I might also be able to use this as a counter argument — for example, if I thought David had a son who was older than 16, why isn’t he counted here? There could be many explanations, but I should account for that in my analysis.
However, I do not believe this to be the case, so I’ll move on.
|on August 2, 1790 the household of David Thompson included 1 male under 16 years of age||Thompson, Jacob/Residence
Where did this Jacob fellow come from? Well based on other evidence I have collected, I believe David had a son, Jacob, who was born before 1790. It is reasonable that this counter refers to him. We know this boy was younger than 16 on August 2, 1790, so again, we will be able to do some calculations.
This claim is also possible evidence that David did not have any other sons younger than 16 at this time, at least not living. If I thought he did, I would add addional tags for each one.
|on August 2, 1790 the household of David Thompson included 3 females||Brown, Rachel/Residence
I have evidence that David’s wife was Rachel Brown, and since other census records show her living with David throughout his life, it is reasonable to assume one of the 3 females was Rachel.
I’ll be honest, I don’t remember why of all David’s daughters I thought Anna would still be living at home in 1790. I’ll need to revisit that (and account for that in the analysis of Anna’s Residence).
I don’t have a clue right now who the 3rd female might have been. Not even a guess. Normally I would just leave the field blank. Evidentia has a nice report that will identify all un-tagged claims. However, since this claim is tagged with Rachel and Anna, and Evidentia has no way of knowing there is a third person referenced in the claim, I need to use the name “Unknown” to force the report to include this claim. This way when I run the report to identify research gaps, it will include the mysterious “third woman”.
Deciding how to tag the last claim is a bit of a challenge. Relative? Friend? Just a neighbor? What kind of research question might I apply this information to?
Time for a custom claim type. Elizabeth Shown Mills has coined the phrase FAN club, referring to Friends, Associates, and Neighbors we run across in our research. evidentia doesn’t have a FAN reference, but its easy enough to add one from the List manager screen using the Claims Type List tab.
Now I can tag the claim.
|on August 2, 1790 Jon Thompson lived in Gilmanton, NH, the same town as David Thompson||Thompson, David (ca 1798)/FAN|
But why did I just tag David with the FAN reference? Isn’t David also a FAN of Jon? In fact, I could include Jacob, Rachel, and Anna as well.
This is where personal choice comes in again. At this point I have chosen not to add Jon Thompson to my subject list (yet). Jon has been “called in for questioning” but is not yet a “person of interest”. The evidence isn’t “lost”, and once I know more, I can choose to come back and add additional tags. I have tagged the claim so it will show up in a Research Summary Report for David under FAN. When I run the report and see that I also have a FAN claim for David referencing Jonathan Thompson in the enlistment record, I’ll want to dig deeper.

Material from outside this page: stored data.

First-principles data

formula  space group  method  remark  total energy with respect to the C2/m configuration with 100% unlike-atom pairs [meV per atom]
K₄AgAuP₂  No. 8  DFT (r2SCAN)  doubtful: it includes the strain energy of another functional's geometry  0.593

When holes in B1 GaN is calculated with HSE06 + SOC, the Seebeck coefficient at 300 K (doping 1e+18 per cm³) is 714 μV/K, the Seebeck coefficient at 300 K (doping 1e+19 per cm³) is 516 μV/K, the Seebeck coefficient at 300 K (doping 1e+20 per cm³) is 320 μV/K and the Seebeck coefficient at 300 K (doping 1e+21 per cm³) is 142 μV/K.
We ran HSE06 + SOC on electrons in HfO₆SbY (space group P-31c, No. 163) and found that its Seebeck coefficient at 300 K (doping 1e+18 per cm³) is -423 μV/K, its Seebeck coefficient at 300 K (doping 1e+19 per cm³) is -231 μV/K, its Seebeck coefficient at 300 K (doping 1e+20 per cm³) is -82 μV/K and its Seebeck coefficient at 300 K (doping 1e+21 per cm³) is -72 μV/K.
We ran r²SCAN + SOC on holes in As₂BaCaO₇ (space group P-1, No. 2) (remark: The holes are so heavy that they may hop rather than move in bands, which the calculation assumes) and found that its Seebeck coefficient at 300 K (doping 1e+18 per cm³) is 748 μV/K, its Seebeck coefficient at 300 K (doping 1e+19 per cm³) is 550 μV/K, its Seebeck coefficient at 300 K (doping 1e+20 per cm³) is 352 μV/K and its Seebeck coefficient at 300 K (doping 1e+21 per cm³) is 158 μV/K.
We ran HSE06 + SOC on holes in Cs₃F₇Si (space group P4/mbm, No. 127) and found that its Seebeck coefficient at 300 K (doping 1e+18 per cm³) is 794 μV/K, its Seebeck coefficient at 300 K (doping 1e+19 per cm³) is 595 μV/K, its Seebeck coefficient at 300 K (doping 1e+20 per cm³) is 397 μV/K and its Seebeck coefficient at 300 K (doping 1e+21 per cm³) is 194 μV/K.
We ran HSE06 + SOC on electrons in ordered Hf₀.₈₇₅Ti₀.₁₂₅O₂ (space group P1, No. 1) (remark: The electrons are so heavy that they may hop rather than move in bands, which the calculation assumes) and found that its Seebeck coefficient at 300 K (doping 1e+18 per cm³) is -780 μV/K, its Seebeck coefficient at 300 K (doping 1e+19 per cm³) is -582 μV/K, its Seebeck coefficient at 300 K (doping 1e+20 per cm³) is -383 μV/K and its Seebeck coefficient at 300 K (doping 1e+21 per cm³) is -184 μV/K.
When holes in LaN₄Sr₂Ta (space group Pmn2₁, No. 31) is calculated with HSE06 + SOC, the Seebeck coefficient at 300 K (doping 1e+18 per cm³) is 626 μV/K, the Seebeck coefficient at 300 K (doping 1e+19 per cm³) is 428 μV/K, the Seebeck coefficient at 300 K (doping 1e+20 per cm³) is 232 μV/K and the Seebeck coefficient at 300 K (doping 1e+21 per cm³) is 64 μV/K.
We ran r²SCAN + SOC on electrons in FKO₂Se (space group P2₁/m, No. 11) and found that its Seebeck coefficient at 300 K (doping 1e+18 per cm³) is -655 μV/K, its Seebeck coefficient at 300 K (doping 1e+19 per cm³) is -456 μV/K, its Seebeck coefficient at 300 K (doping 1e+20 per cm³) is -261 μV/K and its Seebeck coefficient at 300 K (doping 1e+21 per cm³) is -100 μV/K.
When electrons in LiNbO3-type MgTiO3 (space group R3c) is calculated with HSE06 + SOC, the Seebeck coefficient at 300 K (doping 1e+18 per cm³) is -767 μV/K, the Seebeck coefficient at 300 K (doping 1e+19 per cm³) is -569 μV/K, the Seebeck coefficient at 300 K (doping 1e+20 per cm³) is -372 μV/K and the Seebeck coefficient at 300 K (doping 1e+21 per cm³) is -182 μV/K.
When holes in Cr₂O₈Zr (space group P-3m1, No. 164) is calculated with r²SCAN + SOC, the Seebeck coefficient at 300 K (doping 1e+18 per cm³) is 784 μV/K, the Seebeck coefficient at 300 K (doping 1e+19 per cm³) is 586 μV/K, the Seebeck coefficient at 300 K (doping 1e+20 per cm³) is 388 μV/K and the Seebeck coefficient at 300 K (doping 1e+21 per cm³) is 195 μV/K.
We ran HSE06 + SOC on electrons in O₆Rh₂Te (space group P4₂/mnm, No. 136) and found that its Seebeck coefficient at 300 K (doping 1e+18 per cm³) is -589 μV/K, its Seebeck coefficient at 300 K (doping 1e+19 per cm³) is -392 μV/K, its Seebeck coefficient at 300 K (doping 1e+20 per cm³) is -201 μV/K and its Seebeck coefficient at 300 K (doping 1e+21 per cm³) is -54 μV/K.
We ran r²SCAN + SOC on holes in Li2BeSiO4 (space group Pc) and found that its Seebeck coefficient at 300 K (doping 1e+18 per cm³) is 678 μV/K, its Seebeck coefficient at 300 K (doping 1e+19 per cm³) is 480 μV/K, its Seebeck coefficient at 300 K (doping 1e+20 per cm³) is 288 μV/K and its Seebeck coefficient at 300 K (doping 1e+21 per cm³) is 138 μV/K.
We ran r²SCAN + SOC on electrons in Al₁₄Mg₃O₂₄ (space group Cm, No. 8) and found that its Seebeck coefficient at 300 K (doping 1e+18 per cm³) is -376 μV/K, its Seebeck coefficient at 300 K (doping 1e+19 per cm³) is -188 μV/K and its Seebeck coefficient at 300 K (doping 1e+20 per cm³) is -56 μV/K.
When holes in CaH₄MgNi (space group P2₁3, No. 198) is calculated with r²SCAN + SOC, the Seebeck coefficient at 300 K (doping 1e+18 per cm³) is 751 μV/K, the Seebeck coefficient at 300 K (doping 1e+19 per cm³) is 553 μV/K, the Seebeck coefficient at 300 K (doping 1e+20 per cm³) is 355 μV/K and the Seebeck coefficient at 300 K (doping 1e+21 per cm³) is 160 μV/K.
When electrons in CuInO₃SSr₂ (space group P4/nmm, No. 129) is calculated with HSE06 + SOC, the Seebeck coefficient at 300 K (doping 1e+18 per cm³) is -327 μV/K, the Seebeck coefficient at 300 K (doping 1e+19 per cm³) is -147 μV/K and the Seebeck coefficient at 300 K (doping 1e+20 per cm³) is -39 μV/K.
When holes in BaFNSr (space group R3m, No. 160) is calculated with r²SCAN + SOC (remark: The holes are so heavy that they may hop rather than move in bands, which the calculation assumes), the Seebeck coefficient at 300 K (doping 1e+18 per cm³) is 852 μV/K, the Seebeck coefficient at 300 K (doping 1e+19 per cm³) is 653 μV/K, the Seebeck coefficient at 300 K (doping 1e+20 per cm³) is 455 μV/K and the Seebeck coefficient at 300 K (doping 1e+21 per cm³) is 257 μV/K.
We ran r²SCAN + SOC on electrons in BLaO₆W (space group P2₁, No. 4) and found that its Seebeck coefficient at 300 K (doping 1e+18 per cm³) is -703 μV/K, its Seebeck coefficient at 300 K (doping 1e+19 per cm³) is -505 μV/K, its Seebeck coefficient at 300 K (doping 1e+20 per cm³) is -307 μV/K and its Seebeck coefficient at 300 K (doping 1e+21 per cm³) is -109 μV/K.
When holes in CuInMgTe₃ (space group Cm, No. 8) is calculated with HSE06 + SOC, the Seebeck coefficient at 300 K (doping 1e+18 per cm³) is 418 μV/K, the Seebeck coefficient at 300 K (doping 1e+19 per cm³) is 234 μV/K, the Seebeck coefficient at 300 K (doping 1e+20 per cm³) is 110 μV/K and the Seebeck coefficient at 300 K (doping 1e+21 per cm³) is 34 μV/K.
When holes in F₁₂SrV₂ (space group P-4m2, No. 115) is calculated with r²SCAN + SOC (remark: The holes are so heavy that they may hop rather than move in bands, which the calculation assumes), the Seebeck coefficient at 300 K (doping 1e+18 per cm³) is 786 μV/K, the Seebeck coefficient at 300 K (doping 1e+19 per cm³) is 588 μV/K, the Seebeck coefficient at 300 K (doping 1e+20 per cm³) is 390 μV/K and the Seebeck coefficient at 300 K (doping 1e+21 per cm³) is 194 μV/K.
When electrons in Ga₇Se₁₀ (space group R32, No. 155) is calculated with HSE06, the Seebeck coefficient at 300 K (doping 1e+18 per cm³) is -378 μV/K, the Seebeck coefficient at 300 K (doping 1e+19 per cm³) is -222 μV/K, the Seebeck coefficient at 300 K (doping 1e+20 per cm³) is -163 μV/K and the Seebeck coefficient at 300 K (doping 1e+21 per cm³) is -49 μV/K.
When electrons in AgO₈W₂Y (space group C2/m, No. 12) is calculated with r²SCAN + SOC, the Seebeck coefficient at 300 K (doping 1e+18 per cm³) is -716 μV/K, the Seebeck coefficient at 300 K (doping 1e+19 per cm³) is -517 μV/K, the Seebeck coefficient at 300 K (doping 1e+20 per cm³) is -320 μV/K and the Seebeck coefficient at 300 K (doping 1e+21 per cm³) is -124 μV/K.
We ran r²SCAN + SOC on holes in HfS₄Sr₂ (space group Pbam, No. 55) and found that its Seebeck coefficient at 300 K (doping 1e+18 per cm³) is 467 μV/K, its Seebeck coefficient at 300 K (doping 1e+19 per cm³) is 275 μV/K, its Seebeck coefficient at 300 K (doping 1e+20 per cm³) is 119 μV/K and its Seebeck coefficient at 300 K (doping 1e+21 per cm³) is 41 μV/K.
When holes in DySI (space group Pmmn) is calculated with r²SCAN + SOC, the Seebeck coefficient at 300 K (doping 1e+18 per cm³) is 556 μV/K, the Seebeck coefficient at 300 K (doping 1e+19 per cm³) is 363 μV/K, the Seebeck coefficient at 300 K (doping 1e+20 per cm³) is 191 μV/K and the Seebeck coefficient at 300 K (doping 1e+21 per cm³) is 55 μV/K.
When holes in Ge₂W (space group I4/mmm, No. 139) is calculated with HSE06 + SOC, the Seebeck coefficient at 300 K (doping 1e+18 per cm³) is -6 μV/K, the Seebeck coefficient at 300 K (doping 1e+19 per cm³) is -6 μV/K, the Seebeck coefficient at 300 K (doping 1e+20 per cm³) is -5 μV/K and the Seebeck coefficient at 300 K (doping 1e+21 per cm³) is 10 μV/K.
We ran r²SCAN + SOC on holes in AsCaFMgO₄ (space group C2/c, No. 15) (remark: The holes are so heavy that they may hop rather than move in bands, which the calculation assumes) and found that its Seebeck coefficient at 300 K (doping 1e+18 per cm³) is 740 μV/K, its Seebeck coefficient at 300 K (doping 1e+19 per cm³) is 543 μV/K, its Seebeck coefficient at 300 K (doping 1e+20 per cm³) is 349 μV/K and its Seebeck coefficient at 300 K (doping 1e+21 per cm³) is 184 μV/K.
When holes in Bi₂Ca₂Mg (space group Cmc2₁, No. 36) is calculated with r²SCAN + SOC (remark: The undoped crystal's own electrons and holes change the coefficient by 10 μV/K or more up to 10¹⁸ per cm³ at 300 K, up to 10¹⁹ at 600 K and up to 10¹⁹ at 900 K, and the second set's often at heavier doping and lower temperature too. Those values, of which some even have their sign reversed, hang on the gap, and on giving electrons and holes the same relaxation time. r2SCAN usually makes a gap too narrow. HSE06 gives these bands a gap of 0.20 eV), the Seebeck coefficient at 300 K (doping 1e+18 per cm³) is 252 μV/K, the Seebeck coefficient at 300 K (doping 1e+19 per cm³) is 116 μV/K and the Seebeck coefficient at 300 K (doping 1e+20 per cm³) is 49 μV/K.
When holes in beta-BiKS₂ is calculated with r²SCAN + SOC (remark: The undoped crystal's own electrons and holes change the coefficient by 10 μV/K or more up to 10¹⁸ per cm³ at 900 K, and the second set's often at heavier doping and lower temperature too. Those values hang on the gap, and on giving electrons and holes the same relaxation time. r2SCAN usually makes a gap too narrow. HSE06 gives these bands a gap of 1.54 eV), the Seebeck coefficient at 300 K (doping 1e+18 per cm³) is 795 μV/K, the Seebeck coefficient at 300 K (doping 1e+19 per cm³) is 597 μV/K, the Seebeck coefficient at 300 K (doping 1e+20 per cm³) is 399 μV/K and the Seebeck coefficient at 300 K (doping 1e+21 per cm³) is 202 μV/K.
When holes in (NH₄)₂SrFe(CN)₆ (space group P2₁/c, No. 14) is calculated with r²SCAN + SOC (remark: The holes are so heavy that they may hop rather than move in bands, which the calculation assumes), the Seebeck coefficient at 300 K (doping 1e+18 per cm³) is 769 μV/K, the Seebeck coefficient at 300 K (doping 1e+19 per cm³) is 571 μV/K, the Seebeck coefficient at 300 K (doping 1e+20 per cm³) is 372 μV/K and the Seebeck coefficient at 300 K (doping 1e+21 per cm³) is 172 μV/K.
We ran HSE06 + SOC on holes in B₂O₆Sr₃ (space group R-3c, No. 167) and found that its Seebeck coefficient at 300 K (doping 1e+18 per cm³) is 706 μV/K, its Seebeck coefficient at 300 K (doping 1e+19 per cm³) is 508 μV/K, its Seebeck coefficient at 300 K (doping 1e+20 per cm³) is 312 μV/K and its Seebeck coefficient at 300 K (doping 1e+21 per cm³) is 130 μV/K.
We ran r²SCAN + SOC on holes in AgOPTh (space group P4/nmm, No. 129) (remark: The undoped crystal's own electrons and holes change the coefficient by 10 μV/K or more up to 10¹⁸ per cm³ at 300 K, up to 10¹⁹ at 600 K and up to 10¹⁹ at 900 K, and the second set's often at heavier doping and lower temperature too. Those values hang on the gap, and on giving electrons and holes the same relaxation time. r2SCAN usually makes a gap too narrow. HSE06 gives these bands a gap of 0.30 eV) and found that its Seebeck coefficient at 300 K (doping 1e+18 per cm³) is 155 μV/K, its Seebeck coefficient at 300 K (doping 1e+19 per cm³) is 142 μV/K and its Seebeck coefficient at 300 K (doping 1e+20 per cm³) is 64 μV/K.
We ran r²SCAN + SOC on holes in F₅InSr (space group C2/c, No. 15) (remark: The holes are so heavy that they may hop rather than move in bands, which the calculation assumes) and found that its Seebeck coefficient at 300 K (doping 1e+18 per cm³) is 810 μV/K, its Seebeck coefficient at 300 K (doping 1e+19 per cm³) is 612 μV/K, its Seebeck coefficient at 300 K (doping 1e+20 per cm³) is 414 μV/K and its Seebeck coefficient at 300 K (doping 1e+21 per cm³) is 224 μV/K.
When electrons in AlFO₄Sr₃ (space group I4/mcm, No. 140) is calculated with HSE06 + SOC, the Seebeck coefficient at 300 K (doping 1e+18 per cm³) is -376 μV/K, the Seebeck coefficient at 300 K (doping 1e+19 per cm³) is -188 μV/K and the Seebeck coefficient at 300 K (doping 1e+20 per cm³) is -56 μV/K.
We ran r²SCAN + SOC on electrons in Y3AuO6 (space group P-1) and found that its Seebeck coefficient at 300 K (doping 1e+18 per cm³) is -634 μV/K, its Seebeck coefficient at 300 K (doping 1e+19 per cm³) is -437 μV/K, its Seebeck coefficient at 300 K (doping 1e+20 per cm³) is -244 μV/K and its Seebeck coefficient at 300 K (doping 1e+21 per cm³) is -79 μV/K.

In this post I identified 5 pieces of information in the 1790 census I believe are relevant to my research. I have tried to explain my justification for including each piece of information, as well as which research questions (tags) I think they provide evidence for.
I have NOT tried to evaluate the information for quality or accuracy. I have also not drawn any implications from the information. I have restricted myself to recording what the source has to say, and tagging each piece of information to one or more research questions.